Write out, unaltered, each line from the top of the records below down to the line where "[r²SCAN] tetragonal CuMn2Ge" appears, that line included.

+ + + +

Computed values

[HSEsol] Sn2Si3C4Ge (R3m), at 3 GPa: calculated E_gap = 0.0 eV
[r²SCAN] tetragonal InCuNi2 (P4/mmm) (remark: without LO-TO splitting): highest-frequency Γ mode without LO–TO splitting = 247 cm⁻¹
[PET-OMat-S (machine-learned potential)] R-phase BFO, +2% biaxial strain in the (10-10) plane, other dimensions held (remark: without LO-TO splitting): highest-frequency Γ mode without LO–TO splitting = 596 cm⁻¹; vs lab value: unstrained BiFeO3 (rhombohedral R3c): highest zone-centre phonon = 525 cm⁻¹ (bulk sample, E mode, Raman spectroscopy)
[HSE06] stannite-type CdCu2SiTe4, -1% uniaxial strain along [100] (remark: without LO-TO splitting): highest-frequency Γ mode without LO–TO splitting = 369 cm⁻¹
[r²SCAN+rVV10] monoclinic Ca2SrBaS8 (P2): mean atomic volume = 25 Å³ per atom
[SOGGA] monoclinic In2Ga4N4SbP (Cm): mean atomic volume = 16 Å³ per atom
[r²SCAN] tetragonal CuMn2Ge (P4/mmm): net magnetic moment μ = 1.6 Bohr magnetons per atom
[MACE-MPA-0 (machine-learned potential)] orthorhombic WRuCo4Si4 (Cmmm) (remark: doubtful: the cell and its end members may not have kept one structure): mixing enthalpy with respect to I4/mmm Co2WSi2 and I4/mmm Co2RuSi2 = 25.28 meV per atom
[PBEsol] CdIr2Sn2 (P-3m1): mean atomic volume = 19 Å³ per atom
[MACE-MPA-0 (machine-learned potential)] cubic FeRuNbSc (F-43m): K0 = 186 GPa
[SevenNet-l3i5 (machine-learned potential)] monoclinic In3MgBa2 (Cm), -0.75% biaxial strain in the (001) plane (remark: without LO-TO splitting): highest-frequency Γ mode without LO–TO splitting = 188 cm⁻¹
[HSE03] Sc6As3TeSe2 (C2/m): mean density of states in a window of roughly ±0.4 eV centred on EF = 0.371 states/eV per atom, mixing enthalpy with respect to R-3m Sc2AsSe and R-3m Sc2AsTe = 12.64 meV per atom
[PBEsol] tetragonal Al2GaN3 (I4/mmm), -2.4% biaxial strain in the (001) plane, other dimensions held: calculated E_gap = 2.8 eV; vs lab value: Al2GaN3 (alloy, P63mc): band gap = 4.87 eV (film, optical transmittance and reflectance)
[PBEsol] tetragonal CoAg2Br4 (I-42m): calculated E_gap = 0.6 eV
[HSE06] cubic Ni3Sb (Pm-3m) (remark: doubtful: it includes the strain energy of another functional's geometry): ΔHf = -0.1 eV/atom; vs lab value: Ni3Sb (δ, Pmmn): formation enthalpy = -75.3 kJ/mol, or -0.195 eV/atom
[PBEsol] tetragonal Mg2LiKAs2 (P4mm) (remark: without LO-TO splitting): highest-frequency Γ mode without LO–TO splitting = 317 cm⁻¹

+ + + +

_SOLVED EXERCISE:_
Computed values

[HSEsol] Sn2Si3C4Ge (R3m), at 3 GPa: calculated E_gap = 0.0 eV
[r²SCAN] tetragonal InCuNi2 (P4/mmm) (remark: without LO-TO splitting): highest-frequency Γ mode without LO–TO splitting = 247 cm⁻¹
[PET-OMat-S (machine-learned potential)] R-phase BFO, +2% biaxial strain in the (10-10) plane, other dimensions held (remark: without LO-TO splitting): highest-frequency Γ mode without LO–TO splitting = 596 cm⁻¹; vs lab value: unstrained BiFeO3 (rhombohedral R3c): highest zone-centre phonon = 525 cm⁻¹ (bulk sample, E mode, Raman spectroscopy)
[HSE06] stannite-type CdCu2SiTe4, -1% uniaxial strain along [100] (remark: without LO-TO splitting): highest-frequency Γ mode without LO–TO splitting = 369 cm⁻¹
[r²SCAN+rVV10] monoclinic Ca2SrBaS8 (P2): mean atomic volume = 25 Å³ per atom
[SOGGA] monoclinic In2Ga4N4SbP (Cm): mean atomic volume = 16 Å³ per atom
[r²SCAN] tetragonal CuMn2Ge (P4/mmm): net magnetic moment μ = 1.6 Bohr magnetons per atom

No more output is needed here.